The split-off issue that is emerging as a flashpoint is a form of divestiture where the parent company's shareholders can keep current shares or exchange them on a non-pro rata basis as compared to a spin-off in which the subsidiary's stock is distributed on a pro-rata basis. Both are tax free transactions under Internal Revenue Code Section 355 but in financial statements under GAAP rules only the split-off is shown as a gain.
"We’re not asking for a change in the way financial statements are done, but we are asking for that not to be taken into account for the purposes of the AMT," Sowell said in an interview, adding that the guidance is needed by companies who have been working on such transactions expecting them to be tax-free. "We’re asking for quick guidance to take this issue off the table because it’s extremely disruptive in the marketplace.”

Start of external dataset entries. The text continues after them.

DFT results

[LDA] TiVGe(101) surface in P4/nmm, 9.5 Å thick layer (remark: doubtful: it includes the strain energy of another functional's geometry): surface energy = 2.92 J/m²
[vdW-DF2] Cd2ZnS2Te(11-20) surface in P3m1, 6.2 Å thick layer (remark: doubtful: it includes the strain energy of another functional's geometry): surface energy = 0.24 J/m²
[GAM] WMo2O6(100) surface in P4_2/mnm, 4.9 Å thick layer (remark: doubtful: it includes the strain energy of another functional's geometry): surface energy = 1.12 J/m²
[vdW-DF-C09] AgAuAl2O4(11-20) surface in P-6m2, 7.2 Å thick layer (remark: doubtful: it includes the strain energy of another functional's geometry): surface energy = 1.85 J/m²
[PBEsol] Ni3GeSi2 in P21/m, (001) surface, 7.9 Å film: surface energy = 1.95 J/m²
[r²SCAN] Sr2SnSb2(100) surface in P4/mbm, 16.4 Å thick layer: surface energy = 0.34 J/m²
[PBEsol+SOC] LaCrS3(001) surface in Pnma, 6.5 Å thick layer (remark: doubtful: it includes the strain energy of another functional's geometry): surface energy = 0.87 J/m²
[PBEsol] ZrTaAlC(10-10) surface in P6_3mc, 13.7 Å thick layer: surface energy = 2.86 J/m²
[PET-OMat-S (machine-learned potential)] MgPtPd4(100) surface in Cmmm, 3.9 Å thick layer: surface energy = 1.49 J/m²
[optB86b-vdW] ScNbSi in P4/nmm, (100) surface, 3.8 Å film (remark: doubtful: it includes the strain energy of another functional's geometry): surface energy = 2.04 J/m²
[HSE06] CaTi2Ir3(101) surface in P4/mmm, 8.7 Å thick layer (remark: doubtful: it includes the strain energy of another functional's geometry): surface energy = 2.30 J/m²
[MACE-MPA-0 (machine-learned potential)] TaRuO4(110) surface in I4_1md, 7.2 Å thick layer: surface energy = 1.11 J/m²
[HSE06] TiRh3(111) surface in Pm-3m, 6.6 Å thick layer (remark: doubtful: it includes the strain energy of another functional's geometry): surface energy = 2.41 J/m²
[MACE-MPA-0 (machine-learned potential)] Ti6Pb2O(10-10) surface in P-3m1, 5.1 Å thick layer: surface energy = 1.18 J/m²
[PBEsol] Zr5Fe4Rh(110) surface in P4/mmm, 6.7 Å thick layer: surface energy = 2.13 J/m²
[PET-OMat-S (machine-learned potential)] γ-nickel(111) surface, 12.0 Å thick layer: surface energy = 2.05 J/m² [measured: Ni (Fm-3m): mean surface energy = 1.94 J/m² (at melting point, in vacuum, zero creep)]
[PBEsol] Ba4Zn2In(10-11) surface in R-3m, 4.9 Å thick layer: surface energy = 0.43 J/m²
[PET-OMAD-S (machine-learned potential)] ZnHfN2 in R-3m, (11-20) surface, 6.6 Å film: surface energy = 1.21 J/m²
[r²SCAN] CdHgSSe(11-20) surface in P3m1, 4.2 Å thick layer: surface energy = 0.23 J/m²
[MACE-MPA-0 (machine-learned potential)] AuAl8(110) surface in I4/mmm, 12.0 Å thick layer: surface energy = 0.93 J/m²
[PBEsol] epsilon-dititanium nitride(110) surface in P4_2/mnm, 6.9 Å thick layer: surface energy = 2.68 J/m²
[HSE06] Sr2Zr2Sb2OF2(100) surface in I4/mmm, 8.6 Å thick layer (remark: doubtful: it includes the strain energy of another functional's geometry): surface energy = 0.97 J/m²
[PBEsol] W5Ag3(100) surface in Immm, 8.3 Å thick layer: surface energy = 2.71 J/m²
[PBEsol] TiRhAs in P-62m, (10-10) surface, 11.1 Å film: surface energy = 2.17 J/m²
[r²SCAN] RhPSe in P213, (001) surface, 11.6 Å film: surface energy = 1.18 J/m²
[HSE06] LaNiSi2 in R-3m, (11-20) surface, 5.9 Å film (remark: doubtful: it includes the strain energy of another functional's geometry): surface energy = 1.29 J/m²
[HSE06] Nb2VMo(110) surface in Fm-3m, 11.2 Å thick layer (remark: doubtful: it includes the strain energy of another functional's geometry): surface energy = 2.59 J/m²
[vdW-DF-C09] MoRuGe4 in P21/m, (010) surface, 5.2 Å film (remark: doubtful: it includes the strain energy of another functional's geometry): surface energy = 1.67 J/m²
[PBEsol] Nb2WMo4 in Fmm2, (100) surface, 6.3 Å film: surface energy = 3.58 J/m²
[r²SCAN] Sn3SeTe2(11-20) surface in P-3m1, 6.5 Å thick layer: surface energy = 0.45 J/m²
[r²SCAN] Ba2NiCu(11-20) surface in R3m, 8.6 Å thick layer: surface energy = 0.53 J/m²
[SevenNet-0 (machine-learned potential)] BaMn2Bi2 in I4/mmm, (101) surface, 8.6 Å film (remark: not the ground state): surface energy = 0.43 J/m²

Computed values

gas-phase reaction Sb(NHMe)3 → SbH(NHMe)2 + HN=CH2 by ωB97M(2)//PBE0-D3(BJ) (remark: not checked against measurements) → ΔrH(298 K) 120.6 kJ mol⁻¹
amorphous SiO2 with 4.1 OH per nm², reaction [C2H3O2]* + Mo(C6H6)2 → [C2H3O2]Mo(C6H6)* + C6H6 at a full inhibitor layer of acetic acid (bound by AcOH + OH* → C2H3O2* + H2O; 3.4 per nm²), less one molecule per cell,, 1.45 nm² cell by r2SCAN+rVV10 (remark: not checked against measurements; a structure isn't fully relaxed; from a constrained structure, not a true saddle; one patch of a glass that a learned potential made; the slab has a lower form) → TS energy relative to separated reactants 1.20 eV
periodic bulk crystal of CoCl₂ in R-3m, etch reaction CoCl2(s) + 2 H2(g) → CoH2(g) + 2 HCl(g) by HSE06-D3(BJ)//r2SCAN+rVV10 (remark: only r2SCAN+rVV10 has a lab check's verdict) → ΔE_rxn per atom removed (overall reaction) 5.49 eV
Au in Fm-3m, B interstitial defect (Bᵢ), in the lowest form on its migration path by GGA-PBEsol (remark: this method missed its lab check) → defect relaxation volume 9.6 Å^3
RuTi in Pm-3m, interstitial H diffusion, at the highest saddle for diffusion in three dimensions, H next to 1 Ru and 2 Ti by r²SCAN → q_Bader(H) -0.46 e, Bader atomic volume of hydrogen 3.5 Å^3
HI adsorbed on Al-terminated RuAl(100) by rev-vdW-DF2 → d(I–H) in the adsorbate 1.68 angstrom
RuSi in Pm-3m, F migration by the interstitial mechanism by r2SCAN+rVV10 + harmonic transition-state theory on rescaled r2SCAN geometries and vibrations (remark: not checked against measurements; most of the impurity would be trapped at vacancies, so a measured diffusivity would be lower) → log10 of the diffusion coefficient in m²/s at 100 °C -16.5, log10 of the diffusion coefficient in m²/s at 400 °C -12.1, log10 of the diffusion coefficient in m²/s at 800 °C -10.1, diffusion activation energy Q (from the slope of the Arrhenius plot at 400 °C) 0.73 eV, log₁₀ of the diffusivity prefactor in m²/s at 400 °C -6.7
GaN in P6₃mc, wurtzite structure, in biaxial tension in (10-10), equal strains in the plane, free along its normal by RPBE (remark: not checked against measurements; in r2SCAN an instability sets in before the peak) → ideal biaxial tensile strength σid (first peak in true stress) 26.6 GPa, biaxial engineering strain at peak stress 14.9 %
gas-phase reaction Ta(SiMe3)F4 → TaF4 + SiMe3 by a collision-limit estimate on r2SCAN-D4//PBE0-D3(BJ) (remark: not checked against measurements) → upper-limit estimate of log10(k∞ / s⁻¹) at T = 200 °C -6.6, upper-limit estimate of log10(k∞ / s⁻¹) at T = 300 °C -2.1, upper-limit estimate of log10(k∞ / s⁻¹) at T = 400 °C 1.0
YNiGa₂ in Cmcm, r2SCAN structure, axes a < c < b by r2SCAN + SOC → average Fermi velocity 5.75 ×10⁵ m/s
gaseous W(vinyl)Cl4, name: tetrachloro(vinyl)tungsten by ωB97M-V//ωB97X-D3(BJ) (remark: not checked against measurements) → first adiabatic ionization energy 8.32 eV
porous carbon-doped oxide (SiCOH) with a methyl-to-silicon ratio of 2:3 (Si₂₇C₁₈O₄₅H₅₄ supercell), reaction Si-CH3 + H2O → Si-OH + CH4 of one molecule with one Si-CH3 bond, at one 1.84 Å bond picked as typical, with the attacked Si bonded to 3 O and 1 C, and the leaving C to 3 H and 1 Si at angles of 111°, 111° and 111° to the bond, in the product by r2SCAN+rVV10 (remark: the glass is a bond-switching model) → Bader effective charge of the Si being attacked 3.25 e, Bader charge of the oxygen from the molecule -1.47 e
clean (111) surface of iridium, O atom (bonded to C) of intact adsorbed CoCp(CO)2, coverage 0.98 per nm² by RPBE ΔSCF on r2SCAN+rVV10 geometries (remark: its lab check passed, but had no case like this; partly dissociated, with a bond stretched by over 18%; at best metastable, as a reacted form is lower) → O 1s XPS peak position on a Fermi-referenced binding-energy scale calibrated with one measured line 531.18 eV
interstitial N in the subsurface of Si-terminated TaSi₂(10-12), 1.0 N atoms/nm², most stable site 2.15 to 4.3 Å deep by rev-vdW-DF2 → ν_min(N) (lowest of 3 modes, fixed host) 343 cm-1, middle of the three vibrational frequencies of N (host atoms fixed) 365 cm-1, N local vibrational mode (LVM) frequency, highest of three, host frozen 691 cm-1
SiO2 on the polar faces of 4H-SiC (model 3), Si atom (bonded to 4 C at 1.80 to 1.92 Å; 1.8 Å from the defect's centre; 1.3 Å into the 4H-SiC from the interface at the C face (000-1) of 4H-SiC) at a C dangling bond (backed by three Si) (charge -1; 0.7 Å into the 4H-SiC from the interface at the C face (000-1) of 4H-SiC) in a stack by HSE06 ΔSCF (remark: atoms' shifts narrowly missed their lab check; one small model of the interface; the frozen core made Si's shifts 12% too large in test molecules) → Si 2p BE shift (reference: mean peak position inside defect-free 4H-SiC) -0.80 eV
LiRuGa2 in Fm-3m, r2SCAN structure by PBEsol + Boltzmann transport with a constant mean free path (remark: not checked against measurements) → three-axis average of the transverse orbital MR at a field-mean free path product of 100 T nm 0.41 %, three-axis average of the transverse orbital MR at a field-mean free path product of 1000 T nm 17 %, longitudinal orbital magnetoresistance Δρ/ρ at Bℓ = 100 T nm, averaged over three axes 0.21 %, longitudinal orbital magnetoresistance Δρ/ρ at Bℓ = 1000 T nm, averaged over three axes 7.4 %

Formula, Symmetry, Case, Functional, Remark, Result, observed
BaAgFeAs2, #22, -, r²SCAN, -, DOS near E_F (about ±0.4 eV) 0.276 states/eV per atom; largest local spin magnetic moment μ_spin 3.244 μB, -
Fe2PtPd, #123, ferromagnetic configuration, GGA-PBEsol, -, E_form -0.1 eV atom⁻¹, -
Mn2Ni4MgSi, #166, -, GGA-PBEsol, -, cell volume per atom 12 A^3/atom, -
Ta2W2MoN5, #156, +2.4% isotropic strain within the (0001) plane, PET-MAD-S 1.6 (machine-learned potential), -, strain energy E_s 21.43 meV per atom; average in-plane stress (tensile positive) 13.57 GPa, -
LiMg4As3, #187, -, GGA-PBEsol, -, cell volume per atom 21 A^3/atom, -
TaW2MoS8, #187, -, GFN1-xTB (tight binding), -, compression modulus 60 GPa, -
2H-PbI2, P-3m1, -3.6% biaxial strain in the (0001) plane, PBE+D3(BJ), -, static dielectric constant 15, unstrained PbI2 (P-3m1): static permittivity 20.8 (at 0.5 to 1 MHz)
NbMo3Se8, #25, [001] axis strained uniaxially by +3%, r2SCAN+D3(BJ), doubtful, DOS near E_F (about ±0.4 eV) 0.252 states/eV per atom, -
PbHgSe2, -, "sheet, +1.5% biaxial strain in its plane", PET-MAD-S 1.6 (machine-learned potential), without LO-TO splitting, highest-frequency Γ mode without LO–TO splitting 169 1/cm, -
HfSeTe, #11, -, PET-MAD-S 1.6 (machine-learned potential), doubtful: it includes the strain energy of another functional's geometry, relative energy E_rel (reference: P3m1 ordering) -1.984 meV per atom, -
BaNi2AsBi, #107, -, r²SCAN, -, DOS near E_F (about ±0.2 eV) 0.674 states/eV per atom, -
Ge3Si, P3m1, -1.5% biaxial strain in the (0001) plane, GGA-PBE, -, theoretical E_g (direct) 0.398 eV, -
NaBiSeTe, #156, -, PET-OMat-S (machine-learned potential), -, E_form -0.4 eV atom⁻¹, -
ScCu2GaO4, #164, -1.5% isotropic strain within the (0001) plane, GGA-PBE, -, lowest optical-branch frequency at the BZ center (negative for an imaginary mode) 53.06 1/cm, -
magnesium metasilicate, #12, [010] axis strained uniaxially by +2.25%, GGA-PBEsol, -, electron effective mass m* 0.42 mₑ, -
Ge2TiSnO6, #160, -, MACE-MPA-0 (machine-learned potential), -, E_form -1.9 eV atom⁻¹, -
lithium indium telluride, #156, +1.5% isotropic strain within the (0001) plane, GGA-PBE, -, cell volume per atom 35 A^3/atom, -
rock-salt calcium telluride, #225, [001] axis strained uniaxially by -1%, GW (G₀W₀@PBE), doubtful: the result may have an error that comes from the set-up or the analysis, theoretical energy band gap 2.7 eV, unstrained CaTe (Fm-3m): optical gap 4.1 eV
CuCrPbO4, C2/m, -, PBE+U, -, largest local spin magnetic moment μ_spin 2.930 μB, -
Ni5Zn2Al3, P4/mmm, -, PET-OMat-S (machine-learned potential), -, second-order elastic constant C44 112.0 GPa, -
sudburyite (PdSb), P63/mmc, "+4.5% biaxial strain in the (10-10) plane, other dimensions held", revTPSS, -, DOS near E_F (about ±0.2 eV) 0.480 states/eV per atom; strain energy E_s 57.54 meV per atom; average in-plane stress (tensile positive) 9.170 GPa, -
CoMgCr4O8, #216, -, GGA-PBEsol, not the ground state, E_form -1.9 eV atom⁻¹, -
Ni2Cu5, #12, -1% isotropic strain within the (001) plane, EAM (force field), -, strain energy E_s 1.480 meV per atom; average in-plane stress (tensile positive) -2.078 GPa, -
ZrMo2O8, -, "sheet, +3.2% uniaxial strain in its plane, at right angles to a shortest lattice vector, other dimensions held", GGA-PBEsol, -, valence band maximum below the vacuum level 8.8 eV, -
Mn2FeNi9, #123, -, SevenNet-0 (machine-learned potential), -, compression modulus 175 GPa, -
ordered HgS0.5Se0.5, #115, +0.5% isotropic strain within the (001) plane, GGA-PBE, -, lowest optical-branch frequency at the BZ center (negative for an imaginary mode) 21.60 1/cm, -
Al2CaS4, #227, -, GGA-PBE, -, E_form -1.2 eV atom⁻¹, -
GaTiTaO6, #102, at p = 7.5 GPa, r²SCAN, -, cell volume per atom 10 A^3/atom, -
ordered Sc0.6Ga0.4N, #139, -, GGA-PBEsol, -, theoretical E_g (direct) 0.326 eV, -
alpha-AuO2F6, -, [100] axis strained uniaxially by -2%, PBEsol+D3(BJ), "doubtful: the average over energy may be far from the value at the Fermi level itself, and can even change the other way", DOS near E_F (about ±0.2 eV) 0.910 states/eV per atom, -
ScPb2TaO6, #123, -, GGA-PBEsol, doubtful, harmonic average of the effective mass of holes over crystal directions 0.476 mₑ, -
ordered In0.5Al0.5N, #156, -, PET-OMat-S (machine-learned potential), -, cell volume per atom 13 A^3/atom, -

[r2SCAN meta-GGA] AuAlSi2 [Imm2]: volume per atom = 19.9 A^3/atom
[r2SCAN+U] triclinic Au2ZrTiO5 [P1]: volume per atom = 13.8 A^3/atom
[r2SCAN meta-GGA] K2LiIrH6 [Fm-3m]: volume per atom = 12.0 A^3/atom
[r2SCAN+rVV10] tetragonal Au4BeCd3 [I4/mmm]: volume per atom = 18.4 A^3/atom
[r2SCAN meta-GGA] Au2RuMoO6 [P21/m]: volume per atom = 16.5 A^3/atom
[r2SCAN meta-GGA] Ti2Ga2N [P-3m1]: volume per atom = 13.9 A^3/atom
[r2SCAN meta-GGA] cubic Cu3V4O12 [Im-3]: volume per atom = 9.7 A^3/atom
[r2SCAN meta-GGA] BaGeAs2 [I-42d]: volume per atom = 28.5 A^3/atom
[r2SCAN meta-GGA] monoclinic V2NiCu [P21/m]: volume per atom = 12.1 A^3/atom
[r2SCAN meta-GGA] tetragonal zinc antimonate (ZnSb2O6) [P42/mnm]: volume per atom = 11.3 A^3/atom; vs measured: volume 11.19 Å³/atom (diffraction)
[r2SCAN+rVV10] FeCN2 [P63/mmc]: volume per atom = 10.1 A^3/atom; vs measured: volume 10.87 Å³/atom (293 K, diffraction)
[r2SCAN meta-GGA] Hf3MoN6 [Ia-3]: volume per atom = 12.2 A^3/atom
[r2SCAN meta-GGA] trigonal Au2Al3Si5 [P-3m1]: volume per atom = 19.5 A^3/atom
[r2SCAN meta-GGA] orthorhombic Cu3Sn [Cmcm]: volume per atom = 14.0 A^3/atom; vs measured: volume 14.29 Å³/atom (293 K, diffraction)
[r2SCAN meta-GGA] rhombohedral Co9Si [R-3m]: volume per atom = 10.9 A^3/atom
[r2SCAN+U] monoclinic Y2MgSiO6 [P21]: volume per atom = 12.3 A^3/atom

We ran r2SCAN+D3(BJ) on Cu2InScO4 in P-3m1 and found that its shear modulus (Hill average) is 43.77 GPa, its Young's modulus (Hill average) is 119.6 GPa, its elastic constant C11 is 209.8 GPa, its elastic constant C12 is 78.84 GPa and its elastic constant C13 is 111.3 GPa.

The letter, dated Aug. 18, was addressed to Lily Batchelder, assistant secretary for tax policy at the Treasury Department, and two other executives, according to the letter. It points out that the current tax-treatment related to the divestitures has been in place for decades. The Revenue Act of 1954 enacted Section 355 of the International Revenue Code which treats both spin-off and split-off transactions the same for tax purposes. “Fundamentally, a ‘split-off’, just like a ‘spin-off’ was viewed by Congress as a tax-free corporate reorganization that generally should not be a taxable event,” the letter states.
EY executives, writing in the letter, acknowledge that split-offs are treated differently for financial statement purposes, while asserting that “the highly technical accounting nuance...should not affect whether a taxpayer is subject to the Corporate AMT.”
The Treasury Department did not immediately respond to a request for comment.